A calming piece. This is something I wished someone would read to me. Thanks for sharing!

Karen said...

Marion - those are only a couple of verses of a much longer poem. As a grandmother of a little girl, you'll love the rest.

Woman in a Window said...

Marion, am I crazy? I'm not a fan of Longfellow, at least not in this one, and I always want to be a fan of what you give to us here. What's wrong with me? Huh. Better get me in for a check-up.

Have a wonderful day,
and don't mind me.

Marion said...

Karen, I'm going to look up the rest of that one. Thanks!!! Blessings!

Erin, I'm not a huge Longfellow fan either, but that last verse just does something to me, I've always loved it. I've said it thousands of times to myself and I love the imagery. Being from Louisiana (home to the Acadians, we call Cajuns, from Nova Scotia, who adored the poem "Evangeline") I studied the poem in high school.

We can't all love the same things. Don't worry. I only like two or three of his many poems. Ha! The last stanza in this one is a permanent part of my psyche. Love & Blessings!!

Marion said...

AJ, you're right. This poem is much better appreciated read out loud. I find that true of most of Longfellow's poems. They're more stories, than poetry, for me, too. Thanks for visiting. Blessings!!

Rikkij said...

Marion-I liked it because i felt a need to be calmed and Norah played perfectly to it. Made me almost want a cigarette ad a swish hoggler, whatever that is. ~rick

Marion said...

Glad you liked it, Rick. Yeah, I put my easy listening playlist on this week. I call it my rainy day music. Blessings, friend of my heart!

Woman in a Window said...

Whew! Thanks Marion. Now for your next post...

Karen said...

Okay - I'm not a HUGE Longfellow fan, but every once in a while, I want this sort of mood.

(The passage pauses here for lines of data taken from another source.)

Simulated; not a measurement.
{"formula": "C10H6N2O4", "space_group": "C2/c", "property": "electric field gradients and quadrupole couplings", "method": {"name": "r²SCAN+rVV10", "program": "dft", "known_error": "In our tests on 74 crystals, 83 quadrupole couplings of various elements lay typically 10% from the measured ones, and within 25% four times in five, though small ones can be far off."}, "notes": ["The gradients are for atoms at rest. Vzz is the tensor's principal value of largest size. A coupling is the size of eQVzz/h, for the isotope's tabulated quadrupole moment Q (Stone, IAEA, INDC(NDS)-0833, 2021). A site's number counts its element's sites in the structure's order.", "Our tests had no ²H, and no ¹⁴N in a molecule. Where water or a CH₃, NH₃ or NH₄ group turns, a measured coupling is an average, and can be far smaller.", "The remaining notes are on the crystal's structure and ground state.", "In a crystal of molecules, the gap in r²SCAN+rVV10 was typically 35 to 45% narrower than by G₀W₀ in our tests."], "caution": "Some of these results are doubtful; see the notes after them.", "values": {"sites": {"C1": {"Vzz_1e21_V_per_m2": -3.18, "asymmetry": 0.02}, "C2": {"Vzz_1e21_V_per_m2": -2.92, "asymmetry": 0.78}, "C3": {"Vzz_1e21_V_per_m2": 3.26, "asymmetry": 0.61}, "C4": {"Vzz_1e21_V_per_m2": 2.64, "asymmetry": 0.24}, "C5": {"Vzz_1e21_V_per_m2": 3.35, "asymmetry": 0.25}, "C6": {"Vzz_1e21_V_per_m2": 3.43, "asymmetry": 0.82}, "H1": {"Vzz_1e21_V_per_m2": 2.89, "asymmetry": 0.03, "isotope": "2H", "quadrupole_coupling_size_MHz": 0.2, "highest_NQR_line_MHz": 0.151}, "H2": {"Vzz_1e21_V_per_m2": 2.8, "asymmetry": 0.05, "isotope": "2H", "quadrupole_coupling_size_MHz": 0.193, "highest_NQR_line_MHz": 0.147}, "H3": {"Vzz_1e21_V_per_m2": 2.92, "asymmetry": 0.08, "isotope": "2H", "quadrupole_coupling_size_MHz": 0.202, "highest_NQR_line_MHz": 0.155}, "O1": {"Vzz_1e21_V_per_m2": -22.0, "asymmetry": 0.69, "isotope": "17O", "quadrupole_coupling_size_MHz": 13.6, "highest_NQR_line_MHz": 3.79}, "O2": {"Vzz_1e21_V_per_m2": -16.2, "asymmetry": 0.14, "isotope": "17O", "quadrupole_coupling_size_MHz": 10.1, "highest_NQR_line_MHz": 3.01}, "N1": {"Vzz_1e21_V_per_m2": -7.53, "asymmetry": 0.21, "Vzz_axis": "at 88° to its shortest bond (to C)", "isotope": "14N", "quadrupole_coupling_size_MHz": 3.72, "highest_NQR_line_MHz": 2.99}, "N2": {"Vzz_1e21_V_per_m2": -2.55, "asymmetry": 0.15, "Vzz_axis": "along b", "isotope": "14N", "quadrupole_coupling_size_MHz": 1.26, "highest_NQR_line_MHz": 0.994}}}, "structure": {"cell": {"a": 10.319, "b": 11.502, "c": 7.736, "beta": 108.82}, "sites": [["C", "4e", 0, 0.0908, 0.25], ["C", "4e", 0, 0.8527, 0.25], ["C", "8f", 0.0668, 0.4057, 0.2616], ["C", "8f", 0.1071, 0.0309, 0.3758], ["C", "8f", 0.1068, 0.0893, 0.8773], ["C", "8f", 0.1159, 0.2835, 0.2738], ["H", "8f", 0.1332, 0.4797, 0.271], ["H", "8f", 0.1879, 0.1379, 0.9743], ["H", "8f", 0.1876, 0.0793, 0.4734], ["O", "8f", 0.068, 0.3239, 0.8896], ["O", "8f", 0.2309, 0.2484, 0.2994], ["N", "4e", 0, 0.2129, 0.25], ["N", "4e", 0, 0.7267, 0.25]], "relaxed_in": "r²SCAN+rVV10", "starting_structure": "a measured one from the Crystallography Open Database"}, "ground_state": {"method": "r²SCAN+rVV10", "program": "dft", "energy_above_hull_meV_per_atom": 398, "magnetic_order": "none"}, "notes_on_the_results": {"notes": ["By Löwdin's projections, N1's p orbital along the axis of Vzz holds 1.56 electrons, and the two across it 1.20 each on average; N2's p orbital along the axis of Vzz holds 1.13 electrons, and the two across it 1.05 each on average. These counts move charge from anions to cations, so they compare only between sites with like neighbours, and to about 0.03 electron. In our tests such counts followed large changes of a gradient, but not always those of about 10%.", "Where the asymmetry is near 1, Vzz's sign and axis say little.", "The remaining notes are on the crystal's structure and ground state.", "Its volume ends 7% smaller than in the measured structure from which it began. The calculation leaves out thermal and zero-point expansion."]}, "run_times": {"this_property": ["r²SCAN+rVV10 single point with electric field gradients (44 atoms, 96 k-points): 24 s on 16 vCPUs (Intel Xeon).", "r²SCAN+rVV10 single point (44 atoms, 96 k-points): 21 s on 16 vCPUs (Intel Xeon).", "Together these used 12 vCPU-minutes."]}}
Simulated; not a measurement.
{"material": "amorphous Sb₃₇Ge₂₃Te₄₀", "nominal_atomic_percent": {"Ge": 23.0, "Sb": 37.0, "Te": 40.0}, "how_its_cells_were_made": "A learned potential (a NEP) cooled 6 melts of about 99 atoms (starting temperature 1200 K) at 0.7 K/ps, under 0.3 GPa, and another, PET-MAD, annealed them. VASP, in r²SCAN+rVV10 without spin, then relaxed each glass's atoms and volume at 0 K. The melts were cooled under a load, which was chosen to bring six trial glasses near their measured densities. So fast a quench leaves more disorder than a real glass has, and the composition may really crystallise or unmix.", "cell": "Number 6 of 6. One cell's values scatter about the glass's.", "atoms_in_the_cell": {"Ge": 23, "Sb": 36, "Te": 39}, "structure": {"method": "A learned potential's quench, last relaxed in r²SCAN+rVV10 by our DFT code.", "cubic_cell_side_angstrom": 14.633, "positions_angstrom": {"Ge": [[8.05, 4.41, 7.57], [5.62, 4.23, 8.21], [8.52, 6.83, 7.6], [13.81, 4.02, 12.83], [12.09, 0.63, 6.32], [2.63, 2.66, 6.82], [3.87, 3.18, 12.5], [8.82, 6.63, 11.53], [8.63, 3.96, 5.15], [12.62, 0.39, 2.97], [12.01, 5.43, 13.83], [2.33, 13.96, 0.56], [0.54, 3.85, 3.05], [5.33, 0.93, 3.44], [12.55, 4.02, 2.9], [3.17, 2.48, 0.23], [10.14, 7.06, 9.44], [13.67, 1.79, 14.06], [6.17, 5.13, 0.78], [2.24, 4.79, 8.01], [4.49, 2.53, 10.05], [11.26, 14.19, 13.74], [8.47, 4.81, 1.86]], "Sb": [[0.53, 12.98, 7.27], [1.1, 6.39, 4.12], [11.32, 9.46, 9.16], [5.54, 14.63, 7.56], [9.66, 3.26, 9.35], [2.9, 5.62, 12.12], [13.65, 14.4, 10.46], [0.9, 4.56, 10.35], [12.56, 10.21, 0.22], [11.48, 11.33, 4.62], [7.75, 13.87, 11.55], [6.74, 9.14, 2.48], [14.46, 7.26, 9.82], [5.06, 10.91, 13.34], [1.82, 13.03, 12.61], [0.39, 8.29, 12.47], [2.98, 0.71, 8.64], [4.62, 13.54, 12.04], [6.49, 8.26, 8.65], [2.45, 10.4, 0.02], [5.72, 7.79, 0.05], [4.22, 6.55, 7.5], [6.31, 11.88, 1.65], [10.22, 13.69, 9.85], [6.82, 13.33, 4.1], [9.82, 7.66, 5.41], [4.18, 9.14, 3.84], [0.34, 2.52, 5.43], [2.33, 11.05, 9.88], [8.49, 10.3, 5.5], [0.94, 1.56, 1.44], [8.37, 10.92, 12.83], [3.97, 6.31, 4.55], [14.28, 11.47, 3.5], [9.06, 12.17, 0.8], [1.96, 8.64, 8.25]], "Te": [[1.08, 1.1, 11.96], [6.34, 3.59, 13.29], [6.96, 1.59, 10.15], [11.27, 4.11, 5.27], [11.86, 5.11, 9.21], [11.45, 2.23, 1.27], [5.41, 12.39, 9.49], [11.78, 6.22, 1.7], [4.22, 13.43, 5.2], [2.78, 11.99, 2.3], [13.45, 13.04, 1.23], [8.63, 0.38, 13.98], [11.49, 1.2, 11.55], [11.08, 11.81, 12.2], [12.3, 12.61, 7.19], [9.66, 0.97, 7.56], [3.83, 9.2, 11.38], [0.7, 14.35, 4.79], [10.35, 9.77, 1.94], [7.49, 6.11, 4.09], [3.09, 7.87, 1.15], [0.88, 5.57, 14.16], [4.81, 0.41, 0.6], [12.29, 8.71, 6.68], [12.18, 7.93, 12.83], [9.67, 4.56, 12.94], [6.43, 6.1, 10.67], [8.82, 8.21, 13.67], [14.27, 10.62, 10.72], [1.13, 10.38, 6.08], [8.03, 2.38, 3.13], [8.88, 10.78, 8.34], [5.68, 10.0, 6.21], [13.82, 1.56, 8.31], [10.35, 13.81, 3.8], [5.04, 2.93, 5.83], [4.03, 4.24, 2.04], [14.2, 8.96, 2.23], [0.17, 5.78, 6.7]]}}, "density": {"method": "The volume that VASP's r²SCAN+rVV10 gave after the learned potential's quench.", "known_error": "It was about 4% under the measured density in 32 chalcogenide glasses and films.", "g_per_cm3": 5.85}, "thermal_conductivity": {"method": "Calculated by the harmonic theory of Allen and Feldman, in r²SCAN+rVV10 without spin, by our plane-wave PAW DFT code. That relaxed the cell's atoms again at its volume, to 0.003 eV/Å, and found its force constants by perturbation theory, at 300 eV and Γ. They were interpolated to 4×4×4 wavevectors. The long-ranged forces of the Born charges are left out in this cell, where the filled and empty levels at that k-point, which may be a defect's, lie within 0.5 eV, and the levels there are smeared by 0.05 eV. A mode's diffusivity sums its couplings to the others by the heat flux, and we gave that sum's delta function a Gaussian's standard deviation of 0.3 meV, which is four spacings of the lower half of the modes. The modes have Bose–Einstein statistics, and the structure is frozen at every temperature. Anharmonicity, the long free paths of sound waves, any electrons' heat and a film's interfaces are left out.", "known_error": "It usually reads low, and it failed its check on changes. For about 35 chalcogenide glasses and films at room temperature, it gave a median of about 0.75 of the measured value, and 0.6 to 1.15 for eight in ten. Most bulk selenides read about 0.7, as did Ge₂Sb₂Te₅, the best-measured film, while one laboratory's films and two Te-rich glasses mostly read high. It followed the changes among bulk Ge–Ga–Se glasses, but among like tellurides it did worse than assuming none. Other temperatures are unchecked, and many such glasses soften or crystallise below 600 K.", "at_300_k_w_per_m_k": 0.17, "along_x_y_and_z_at_300_k_w_per_m_k": [0.169, 0.172, 0.167], "by_temperature_w_per_m_k": {"100 K": 0.159, "150 K": 0.165, "200 K": 0.168, "250 K": 0.169, "300 K": 0.17, "400 K": 0.17, "500 K": 0.17, "600 K": 0.171}}, "run_times": ["r²SCAN+rVV10 relaxation, perturbation theory and Allen–Feldman sums in our DFT code (98 atoms): 1,002 s on 16 vCPUs (AMD EPYC)."]}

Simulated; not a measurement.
{"formula": "CoSO4", "space_group": "Cmcm", "property": "magnetic ordering temperature, exchange couplings and magnons", "method": {"name": "r²SCAN+U (U = 2.3 eV on Co) fit to collinear orders' energies, with a classical Monte Carlo", "program": "The DFT code and UppASD 6.0.2", "known_error": "On oxides and fluorides with a U it was mostly too low, and came within a quarter of the measured ordering temperature for 7 of 9 in our first test but only 1 of 11 in a second, where it gave 0.1 to 2 times the measured one, and it was far too high for a ferromagnetic iodide."}, "notes": ["The couplings are from the energies of collinear orders, with the relaxed crystal held. 15 runs were made, in cells of up to 24 atoms. The k-meshes have 36 to 72 points.", "The magnons are from linear spin-wave theory without anisotropy.", "The Curie–Weiss temperature is much rougher than an ordering temperature, and can have the wrong sign where couplings compete.", "A coupling's neighbours are the number of such pairs that an atom of its first site has, on average.", "With the same couplings, quantum spins S would have mean-field and Curie–Weiss temperatures (S + 1)/S times as large as these classical ones.", "With a U the couplings and magnons may still be too strong. Classical spins order too low, which can hide that in the temperature.", "The remaining notes are on the crystal's structure and ground state.", "In our tests on oxides, the gap in r²SCAN with a U missed measured ones by 0.5 eV on average, and was about as often too wide as too narrow.", "r²SCAN+U can choose the wrong magnetic order, or give one to a crystal that really has none."], "structure": {"cell": {"a": 5.19, "b": 7.905, "c": 6.536}, "sites": [["Co", "4a", 0, 0, 0], ["S", "4c", 0, 0.3508, 0.25], ["O", "8f", 0, 0.2503, 0.0624], ["O", "8g", 0.2348, 0.4616, 0.25]], "relaxed_in": "r²SCAN+U (U = 2.3 eV on Co)", "starting_structure": "a calculated one from the Materials Project"}, "values": {"neel_temperature_K": 18, "mean_field_temperature_K": 24, "curie_weiss_temperature_K": -31, "model_keeps_the_order": true, "magnon_bandwidth_meV": 6.2, "fastest_magnon_speed_km_per_s": 2.9, "slowest_magnon_speed_km_per_s": 0.39, "mean_spins_with_what_they_induce_μB": {"Co": 3.0}, "chief_couplings": [{"pair": "Co–Co", "distance_Å": 3.27, "neighbours": 2, "spins": "parallel", "J_meV": 0.45}, {"pair": "Co–Co", "distance_Å": 5.19, "neighbours": 2, "spins": "parallel", "J_meV": -0.95}, {"pair": "Co–Co", "distance_Å": 5.75, "neighbours": 8, "spins": "opposed", "J_meV": -0.89}, {"pair": "Co–Co", "distance_Å": 6.13, "neighbours": 4, "spins": "parallel", "J_meV": 0.05}, {"pair": "Co–Co", "distance_Å": 6.54, "neighbours": 2, "spins": "parallel", "J_meV": -0.01}]}, "measured": ["The measured magnetic order is antiferromagnetic, by neutron diffraction (quoted by Uryû, Journal of the Physical Society of Japan, 1963).", "A real order can be non-collinear, or repeat over a longer distance than any of the few arrangements that are calculated.", "Measured: Curie-Weiss temperature -47 K (α).", "Measured: Néel temperature 15.5 K (α, CrVO4 type)."], "ground_state": {"method": "r²SCAN+U", "program": "dft", "energy_above_hull_meV_per_atom": 0, "magnetic_order": "antiferromagnetic"}, "notes_on_the_results": {"notes": ["They are fitted to E = −Σ J e·e over pairs of unit vectors, so a positive J favours parallel spins. There are 6 couplings, out to 6.5 Å, which take in those of longer bonds. Of the couplings, 1 is too small to tell from none, and taken as none. The fit misses the energies by 0.01 meV per spin, where those energies span 8.3 meV per spin.", "All of one atom's couplings add up to: Co +6.33 meV. In such a sum each counts as positive where it favours this order. In the model, parallel spins lie 7.2 meV per spin above this order, with the structure held.", "In the model this order is stable against every small turn, so no spiral, canting or other order lies lower."]}, "run_times": {"this_property": ["r²SCAN+U single point, 12 runs (spin-polarised): from 10 s (12 atoms, 72 k-points) to 30 s (24 atoms, 48 k-points) on 4 vCPUs (AMD EPYC), summing to 4.0 min.", "r²SCAN+U single point, 3 runs (24 atoms, spin-polarised): from 8 s (48 k-points) to 12 s (45 k-points) on 16 vCPUs, summing to 28 s.", "UppASD, classical Heisenberg Monte Carlo temperature scan with the model's ground state and spin waves (4 spins and 36 couplings per cell, supercells of some thousands of spins): 30 s on 16 vCPUs (AMD EPYC).", "Together these used 31 vCPU-minutes."]}}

Here's The Children's Hour. I hope you like it.

The Children's Hour

Between the dark and the daylight,
When the night is beginning to lower,
Comes a pause in the day's occupations,
That is known as the Children's Hour.

I hear in the chamber above me
The patter of little feet,
The sound of a door that is opened,
And voices soft and sweet.

From my study I see in the lamplight,
Descending the broad hall stair,
Grave Alice, and laughing Allegra,
And Edith with golden hair.

A whisper, and then a silence:
Yet I know by their merry eyes
They are plotting and planning together
To take me by surprise.

A sudden rush from the stairway,
A sudden raid from the hall!
By three doors left unguarded
They enter my castle wall!

They climb up into my turret
O'er the arms and back of my chair;
If I try to escape, they surround me;
They seem to be everywhere.

They almost devour me with kisses,
Their arms about me entwine,
Till I think of the Bishop of Bingen
In his Mouse-Tower on the Rhine!

Do you think, o blue-eyed banditti,
Because you have scaled the wall,
Such an old mustache as I am
Is not a match for you all!

I have you fast in my fortress,
And will not let you depart,
But put you down into the dungeon
In the round-tower of my heart.

And there will I keep you forever,
Yes, forever and a day,
Till the walls shall crumble to ruin,
And moulder in dust away!

How can any Grammy not love this, huh, Marion?

Marion said...

It's awesome, Karen! Thanks so much for posting it. I'm going to print it out for my daughter to read to my granddaughter. Blessings!!!